Republicans point to the Reagan years when the economy grew at nearly 7% and millions upon millions of jobs were created.
Today, after four years of the current policies, one in six Americans live in poverty, more than at any other time in the past several decades.
In fact, the poor have grown poorer in the past four years. Black unemployment is at 14%, nearly twice the national average. This is unacceptable.
Using taxes to punish the rich, in reality, punishes everyone because we are all interconnected. High taxes and excessive regulation and massive debt are not working.
The economy has been growing at less than 1% and actually contracted in the fourth quarter.
I would argue that the objective evidence shows that big government is not a friend to African Americans.
Big government relies on the Federal Reserve, our central bank, to print money out of thin air. Printing money out of thin air leads to higher prices.
When the price of gas rises to $4 per gallon, it is a direct result of our nation's debt. When food prices rise, it is a direct result of the $50,000 we borrow each second. Inflation hurts everyone, particularly the poor.
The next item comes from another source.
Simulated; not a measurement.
{"formula": "Y8CuAl3", "space_group": "P6_3mc", "property": "plasma frequency and Fermi velocity", "method": {"name": "r²SCAN", "program": "The DFT code and BoltzTraP2 26.3.1", "known_error": "In our tests on 28 metals, its plasma frequencies missed the measured ones by 13% in the median and were mostly too high, most of all in the magnets Fe and FeSn, at 1.7 and 2.6 times the measured."}, "notes": ["BoltzTraP2 interpolated the bands from 518 irreducible k-points. The sums over the Fermi surface are at 300 K, without spin–orbit coupling. The plasma frequency is Drude's, unscreened. All electrons are taken to have one mean free path λ, which isn't calculated. Correlations that make electrons heavier are left out."], "values": {"plasma_frequency_eV": 1.77, "rms_fermi_velocity_1e5_m_per_s": 1.77, "resistivity_times_mean_free_path_1e-16_ohm_m2": 30.3, "lowest_plasma_frequency_eV": 1.44, "highest_plasma_frequency_eV": 2.28, "resistivity_times_mean_free_path_along_best_axis_1e-16_ohm_m2": 18.5, "resistivity_times_mean_free_path_along_worst_axis_1e-16_ohm_m2": 44.4}, "structure": {"cell": {"a": 10.379, "c": 6.778}, "sites": [["Y", "2a", 0, 0, 0], ["Y", "2b", "1/3", "2/3", 0.1171], ["Y", "6c", 0.1717, 0.8283, 0.7655], ["Y", "6c", 0.473, 0.527, 0.4797], ["Cu", "2b", "1/3", "2/3", 0.7131], ["Al", "6c", 0.1647, 0.8353, 0.246]], "relaxed_in": "r²SCAN", "starting_structure": "a guess, made by putting other elements into another crystal's structure, and relaxing or resizing it with learned potentials"}, "ground_state": {"method": "r²SCAN", "program": "dft", "energy_above_hull_meV_per_atom": 3, "magnetic_order": "none"}, "notes_on_the_results": {"notes": ["The plasma frequency is 1.44 eV in the ab plane and 2.28 along c, with a root mean square of 1.77. On their own k-mesh, these sums have 1.00 states per eV and atom at the Fermi level.", "The resistivity times λ is 44.4 × 10⁻¹⁶ Ω m² in the ab plane and 18.5 along c, with a harmonic mean of 30.3."]}, "run_times": {"this_property": ["r²SCAN single point with band energies, 10 runs (24 atoms, 96 k-points): from 21 s (bands at 20 k-points) to 2.1 min (bands at 320 k-points) on 16 vCPUs (AMD EPYC), summing to 13 min.", "BoltzTraP2, band interpolation and Boltzmann transport, 5 runs (24 atoms): from 3 s (12 bands, 20 irreducible k-points) to 6 s (14 bands, 518 irreducible k-points) on 4 vCPUs (AMD EPYC), summing to 19 s.", "Together these used 3.5 vCPU-hours."]}}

If you are struggling to get ahead, if you have school loans and personal debt, you should choose a political party that wants to leave more money in the private sector so you will get a job when the time comes.
In Louisville, in the predominantly African American west end of town, it was recently announced that 18 schools are failing. The graduation rate is 40%.
The head of Kentucky's education called it academic genocide. Johns Hopkins researchers call these schools dropout factories.
I defy anyone to watch Waiting for Superman and honestly argue against school choice.
A minister friend of mine in the West End calls school choice the civil rights issue of the day. He's absolutely right.
By the sixth grade, Ronald Holasie was failing most of his classes, but through school choice he was able to attend a Catholic school in the DC area.
There he learned that he had a natural gift for composing music, but before that, his reading level was so low that he had struggled to write lyrics. Ronald then went on to matriculate at Barry University.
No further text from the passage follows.